Stewarding / Dishwashing Supervisor
Reports to: Banquet Chef
*Due to local laws, we will prioritize candidates who are authorized to work in Canada, and who are bilingual in French and English, spoken and written.
The Four Seasons Hotel Montreal is looking for someone who shares our passion for excellence and seeks to create a memorable experience for our employees and guests. We are looking for someone who has a strong work ethic, a high level of integrity, a concern for quality, a cultural sensitivity and a sense of customer service.
The Stewarding Supervisor's mission is to assist the Banquet Chef to ensure the day-to-day supervision and maintenance of all operating equipment used in food and beverage (dishware, glassware, silverware, small kitchen equipment, etc.). This person is responsible for assisting the Banquet Chef in coordinating and operating all materials while managing stock and inventory.

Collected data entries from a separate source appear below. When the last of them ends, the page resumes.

Estimates, from a fitted model

Columns: ML-estimated band gap [electron volts]; ML-estimated elastic modulus [GPa]; ML-estimated enthalpy of formation [eV/atom]; ML-estimated melting temperature [kelvin]; ML-estimated thermal expansion coefficient α [10⁻⁶ K⁻¹]
GaSb0.95As0.05O4, 3.9, 261, -1.90, 1604, 5.3
MnZnIn4Se8 [F-43m], 1.5, 51, -0.71, 1233, 9.8
ScBr0.03Cl0.97O, 5.6, 69, -3.33, 1732, 12.1
Tl0.94Li0.06GaTe2, 1.0, 34.2, -0.43, 991, 15.6
Rb2.07Cs0.93TmV2O8, 3.5, 63, -2.75, 1526, 18.8
Cs2V0.97Nb0.03AgS4, 1.8, 20.2, -1.06, 1046, 24.2
Al2BeSe2Te2, 2.9, 66, -0.80, 1443, 8.6
Cd0.76Hg0.24Se, 0.9, 42.9, -0.60, 1341, 3.1
Gd2Sn2Te2O5, 1.3, 87, -2.29, 1595, 11.5
Ge6Te10In0.96Ga0.04, 0.76, 33.4, -0.17, 754, 14.7
Ir6Ge32S21, 1.3, 134, -0.45, 1210, 9.7
Al0.85Ga0.15As0.6Sb0.4, 1.6, 90, -0.43, 1391, 4.7
ZnAgAsS4, 2.1, 47.3, -0.36, 862, 11.0
Pr3Cl3SO6, 5.4, 83, -2.99, 1481, 18.0
Cs2Ag2GeS4, 3.0, 27.8, -0.83, 1048, 23.5
Ge2S2.92Se0.08, 2.4, 31.0, -0.40, 786, 15.9
RbK2ScI6, 2.8, 15.1, -1.59, 838, 33.3
Ba2NdCu2SbO8, 1.7, 165, -2.33, 1690, 13.0
NaInSe0.3S1.7, 2.8, 62, -1.06, 1183, 20.4
Mg0.4Zn0.6O, 4.2, 128, -2.32, 2126, 5.1
NiC2N1.2Bi0.8, 1.4, 56, 0.34, 941, 13.0
Zr0.4Ti0.6O2, 3.5, 230, -3.46, 2176, 7.1
InBi2S4F0.6Cl0.4, 1.5, 58, -0.71, 1090, 16.0
Hf0.4Ti0.6S2, 1.0, 65, -1.56, 1459, 14.6
BiOCl0.43Br0.57 [P4/nmm], 2.9, 65, -1.29, 908, 20.4
CaHo2Te4, 1.5, 52, -1.64, 1713, 11.5
Sn2.75Ge0.25N4, 1.8, 267, -0.01, 1572, 6.6
SmIn3S6, 1.1, 74, -1.15, 1338, 12.7
SrCrTlSe3, 1.0, 56, -1.13, 1231, 15.0
Hf0.99In0.01Ti2S6, 0.9, 65, -1.53, 1444, 15.0
YCd6Cu3Ru6O24, 0.54, 150, -1.36, 1444, 7.1
S4Se9, 2.1, 23.4, 0.00, 456, 31.0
Q: What does ML-r2SCAN+U give for rhombohedral ZnMn2TeO6 in #146?
A: The hole mass is 3.8 m_e.

Task: estimate the ML-DFT (r2SCAN) result for orthorhombic BaSrTe2O7 in #49.
Answer: hole mass 2.05 m_e

Q: What does ML-r2SCAN+rVV10 give for orthorhombic Sr3PbS4 in #47?
A: The hole mass is 0.43 m_e.

Q: What does ML-DFT (r2SCAN) give for triclinic AcMnZn2In2SbO6 in #1?
A: The hole mass is 1.69 m_e.

Q: What does ML-DFT (r2SCAN) give for triclinic Cs11Sb3O13 in #1?
A: The hole mass is 21.2 m_e.

Task: estimate the ML-r2SCAN+rVV10 result for orthorhombic Tl2PdI2Cl2 in #25.
Answer: hole mass 0.60 m_e

Q: What does ML-DFT (r2SCAN) give for tetragonal FrBaNO4 in #107?
A: The hole mass is 4.1 m_e.

Q: What does ML-r2SCAN+U give for orthorhombic GeB2Sb2WO13 in #63?
A: The hole mass is 2.35 m_e.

Surrogate-model predictions for real and hypothetical materials (not simulated directly):

Calculations on CdAl2S4 (Pnma, no. 62) with ML-r2SCAN yield a static k value of 10.
With ML-r2SCAN, we obtain for BaIn4AuO8 (Fd-3m, no. 227) a static k value of 18.
With ML-r²SCAN+U and HSE06, we obtain for Li4V5O10 (P1, no. 1) a static k value of 18.
Calculations on NaBa2SnS4Cl (I4/mcm, no. 140) with ML-r²SCAN and r²SCAN+rVV10 yield a static k value of 12.
With ML-r2SCAN, we obtain for TiGe2N4 (R-3m, no. 166) a static k value of 25.
With ML-r2SCAN, we obtain for NaBa3TaO6 (R-3c) a static k value of 19.
With ML-r2SCAN, we obtain for BiOsO4 (P-1) a static k value of 59.
With ML-r2SCAN, we obtain for NbO(AsO4) (Cc) a static k value of 14.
Br in Ru at 900 K / ML-r²SCAN / Gibbs energy of GB segregation: -1.53 eV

# Output of a DFT surrogate for possibly hypothetical materials

[ML-r2SCAN] orthorhombic ScSbO4(130) surface (space group Cmcm), from the bulk band edges: ionisation energy = 7.5 eV
[ML-r2SCAN] 4H-SiC(0001) with a NiB overlayer: interfacial energy = 1.5 J/m2
[ML-r2SCAN+rVV10 with HSE06 band edges] monolayer MoSSe (Se side down) on a ZrSiTe electrode (remark: this method failed a lab check): n-type Schottky barrier = 1.3 eV
[ML-r2SCAN+rVV10] Y3Pd3Sb4 (space group I-43d), temperature: 300: directionally averaged lattice thermal conductivity κl at 300 K for a monoisotopic composition (Peierls–Boltzmann equation, r2SCAN) = 1.7 W m-1 K-1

KSr4(LaO3)3 (Ama2, #40) | ML-r2SCAN | Fröhlich polaron coupling constant for holes: 6.5
AgLaAl4Te8 (C2, #5) | ML-r2SCAN+rVV10 and r2SCAN | Fröhlich polaron coupling constant for holes: 0.88
CaSb (C2, #5) | ML-r2SCAN | Fröhlich polaron coupling constant for holes: 0.52
CaScSe2F (P31m, #157) | ML-r2SCAN | Fröhlich polaron coupling constant for holes: 1.68
Ag2Ga2Te3S (C2, #5) | ML-r2SCAN | Fröhlich polaron coupling constant for holes: 0.38
Cd2Al2Se3S2 (P-3m1, #164) | ML-r2SCAN+rVV10 and r2SCAN | Fröhlich polaron coupling constant for holes: 2.05
Mn2WO5 (C2, #5) | ML-r2SCAN | Fröhlich polaron coupling constant for holes: 4.2
K3OCl (P-1) | ML-r2SCAN+rVV10 and r2SCAN | Fröhlich polaron coupling constant for holes: 12.2
Fr2Cs2CdHgF8 (I4/mmm, #139) | ML-r2SCAN | Fröhlich polaron coupling constant for holes: 8.9
C18H20N4NiO6 (P-1, #2) | ML-r2SCAN+rVV10 and r2SCAN | Fröhlich polaron coupling constant for holes: 4.4
BaNiPtO6 (I4_1md, #109) | ML-r2SCAN+U | Fröhlich polaron coupling constant for holes: 2.28
CuAlGeSe4 (I-4, #82) | ML-r2SCAN+rVV10 and r2SCAN | Fröhlich polaron coupling constant for holes: 0.44
NaPuWO4(SO4) (I-4) | ML-r2SCAN | Fröhlich polaron coupling constant for holes: 12.1
HfP2O6F2 (P-3m1, #164) | ML-r2SCAN+rVV10 and r2SCAN | Fröhlich polaron coupling constant for holes: 5.1
TiIrSb (F-43m, #216) | ML-r2SCAN | Fröhlich polaron coupling constant for holes: 0.41
KSr4La3LuAl3O15 (P1, #1) | ML-r2SCAN | Fröhlich polaron coupling constant for holes: 6.8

This person is also jointly in charge of the Ecosure (Food Safety) and assisting in the supervision of the Stewarding team.

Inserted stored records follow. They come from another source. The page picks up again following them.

Estimates, from a fitted model

# ML-estimated energy gap [electronvolts]; ML-estimated atomic volume [Å³]; ML-estimated point of fusion [K]; ML-estimated bulk modulus K [GPa]; ML-estimated ΔH_f [eV/atom]
PbAg2Si0.9Ge0.1Se4: 1.51 24.9 961 39 -0.37
AlGaSe3: 2.65 24.8 1239 42 -0.99
Cu1.8Co0.2O: 2.33 12.62 1402 120 -0.64
K2TaF6: 2.35 15.45 948 30 -3.30
Cs2SeI6: 1.30 42.6 714 12 -0.77
Cs2DyAg0.25Cu2.75Te4: 1.30 30.6 1261 29 -0.90
PrSbO4: 3.75 13.54 1961 140 -2.65
KHgSbSe3: 1.70 29.6 772 20 -0.56
Ga9AgTe14: 1.08 30.7 1052 33 -0.45
Sr2Co0.05In0.95SbO6: 3.53 13.19 2106 160 -2.50
EuZnGeSe4: 2.15 26.3 1212 38 -1.09
GaCoO2: 2.46 10.37 1912 190 -1.69
Mg0.01Zn0.99O [P63mc]: 3.29 12.05 2123 140 -1.82
Zn0.7Sr0.3O [P63mc, No. 186]: 3.61 13.58 1796 110 -2.18
Ba6Eu14Al4O33: 3.33 14.39 2084 130 -3.37
CsYSi3O8 [R-3, No. 148]: 7.05 15.58 1770 67 -3.27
Within ML-RPBE, a (010)-oriented surface of Zn3Zr intermetallic (Cmcm, orthorhombic) is found to have an adsorption energy of OOH calculated with the RPBE functional of 2.89 eV.
Within ML-RPBE, a (11-20)-oriented surface of zinc nitride (Zn2N) (P-3, trigonal) is found to have an adsorption energy of OH calculated with the RPBE functional of -0.25 eV.
A (110)-oriented surface of titanium cobalt boride (TiCo2B4) (Immm, orthorhombic) was studied in an ML model of the study of adsorption in HSE06+D4 (starting from r2SCAN+rVV10's structures), where its HSE06+D4 adsorption energy of oxygen equals -1.10 eV.
Within ML-RPBE, AsGaGe2Si4(100) (I-4, tetragonal) is found to have a DFT (RPBE) adsorption energy for C* of 2.64 eV.
Within ML-RPBE, a (10-10)-oriented surface of SmZnTl intermetallic (P63/mmc, hexagonal) is found to have a DFT (RPBE) adsorption energy for C* of 2.42 eV.
A (100)-oriented surface of LaRhCuSn2 intermetallic (P21/m, monoclinic) was studied in ML-r2SCAN meta-GGA, where its hydrogen adsorption energy calculated with the r²SCAN functional equals -0.45 eV.
Ge10Rh27Sb5Y12(120) (Pccm, orthorhombic) was studied in ML-RPBE, where its DFT (RPBE) adsorption energy for H* equals -0.69 eV.
A (114)-oriented surface of MnAu6Al intermetallic (I4/mmm, tetragonal) was studied in an ML model of the study of adsorption in HSE06 (starting from r2SCAN's structures), where its HSE06 adsorption energy of OH equals -0.40 eV.
Within ML-RPBE, a (10-17)-oriented surface of nickel copper germanide (Ni2CuGe4) (R-3m, rhombohedral) is found to have a DFT (RPBE) adsorption energy for C* of 3.65 eV.
Within ML-RPBE, the (110) surface of In4Pd4Si3 (C2/c) is found to have an adsorption energy of OH calculated with the RPBE functional of -0.41 eV.
Within ML-RPBE, a (111)-oriented surface of manganese oxide (Mn2O) (Pbcn, orthorhombic) is found to have a DFT (RPBE) adsorption energy for H* of -0.38 eV.
A (110)-oriented surface of Sm4LuAg8In3 intermetallic (Pm-3m, cubic) was studied in ML-RPBE, where its DFT (RPBE) adsorption energy for Cl* equals -2.42 eV.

Estimates, from a fitted model

For each compound: ML-estimated total thermal conductivity [W/(m K)]; ML-estimated hardness [GPa]
CdTe3P | 0.9 1.4
Ca2.958Mn0.003Fe0.099Sc0.88Al1.06Si3O12 | 2.8 9
Cd0.99Be0.01S | 10 1.2
EuAg1.75P1.97Sb0.03 | 1.6 3.1
Er5AlS9 | 1.4 4.3
LiIn2CuS4 | 3.8 2.5
Li2K3TiH4O8 (P21/c) | 1.1 1.9
KRu2As2 (I4/mmm) | 12 4.0
CdH2 | 3.7 1.3
ZnSnP1.17As0.83 | 3.3 5.6
Cu3NbS3.23Se0.77 | 2.9 3.5
CaFPbBiO3 | 1.2 2.9
Dy6Mg(SnSe7)2 | 0.70 3.4
Cs4Hf2As3Cl21 | 0.42 0.74
MgBr (F-43m) | 9 0.9
TiSbRh (F-43m) | 14 6.3
Y2S3F18 | 1.3 1.4
SrTl3H4S2Br5 | 0.40 0.62
Cd3Ge2Te6 | 0.9 1.4
Ho2Zr2O7 | 1.9 13
CuSbSeCl2 | 0.9 1.1
VTeClO4 | 1.6 3.4
K4BaTa2S8 | 0.8 1.4
ordered Cs0.2Na1.8S | 2.3 1.0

Estimates, from a fitted model

Columns: ML-estimated band gap [eV]; ML-estimated energy of formation [eV atom⁻¹]; ML-estimated mean atomic volume [Å^3]; ML-estimated thermal conductivity [W/(m K)]; ML-estimated Debye temperature [K]
AgBiO2 | 2.1, -0.85, 17.52, 1.8, 192
Mn2Cd3O7 | 1.6, -1.61, 11.25, 2.3, 395
SnSe0.31O1.69 | 2.5, -1.69, 14.22, 12, 380
Na3Nb2PS11 | 2.1, -0.91, 23.1, 1.2, 239
Na0.75K2.25WBrO4 | 4.9, -2.23, 20.5, 1.1, 228
In0.74Ga0.26Sb0.24P0.76 | 1.1, -0.30, 25.8, 6.1, 290
CdBiAlTe4 | 0.9, -0.41, 32.9, 0.53, 163
CsPPb0.95Ba0.05S4 | 2.6, -0.81, 28.5, 0.58, 162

Properties predicted by machine learning for known or invented materials (not calculations):

According to ML-r²SCAN+rVV10, amorphous arsenic-tellurium-sulfur (13 at.% As, 38 at.% Te and 49 at.% S) (remark: a learned potential made the glass) has an average CN of 2.2.
At the ML-DFT-r2SCAN level, cobalt-tantalum-zirconium metallic glass (66 at.% Co, 21 at.% Ta and 13 at.% Zr) (remark: a learned potential made the glass) shows an average CN of 12.4.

Assist the Banquet Chef in ordering equipment (dishware, silverware, pots, bins) and cleaning products necessary for service while validating these items with the Banquet Chef;
Assist in the quality and accurate receival of goods;
Store equipment in appropriate areas for the team;
Record the inputs and outputs of the material accurately on our recordkeeping systems;
Verify the condition of the equipment and ensure that it is repaired if necessary (especially silverware and other materials);
Follow-up on departmental equipment (dishwashing machine, stewarding materials, etc.), and inform the building Engineering team in case of failure or otherwise;
Assist in the inventory management of the department (dishware, silverware, glassware, small kitchen equipment, cleaning products, etc.);
Assist the Banquet chef in the management and application of the Ecosure component (Food Safety)
Assist in the planning of the Team schedules, the supervision of time-off and the development of the employee training plans;
Assist the Banquet chef in the development and training Stewards in their performance with their daily tasks;
Ensure that information and instructions are perfectly communicated between employees;
Ensuring compliance with current hygiene rules;
Qualifications and Skills Desired
Excellent communication skills in both French and English;
Strong interpersonal and conflict resolution skills;
Good knowledge of inventory management and food/labour costs;
Desire to grow and develop a team;
Comfortability with constant walking and standing for long periods of time
Availability to work days, evenings and weekends, as needed;
Knowledge of materials (silverware, pots, glassware, etc.);
Knowledge of cleaning techniques (washing machine, dishes, chemicals, etc.);
Know and enforce hygiene and safety standards;
Hold a post-secondary degree or hotel training from an accredited school or other related field;
What's in it for you?
Extended Health Coverage (dental, vision, life insurance, RMT, prescription drugs, etc.) after probationary period ;
Discounts at MARCUS Restaurant and our 5- Star Spa ;
Employee theme recognition days and events- Employee of the month, Years of service celebrations, birthday events, etc… ;
Complimentary meal per shift in our employee dining room (Café 1440) ;
Retirement plan with employer contribution ;
Paid time off; vacation days and 2 additional floating holidays per year ;
Excellent training and development program ;
Employee Travel Program, including complimentary stays at Four Seasons globally (by length of service and subject to availability).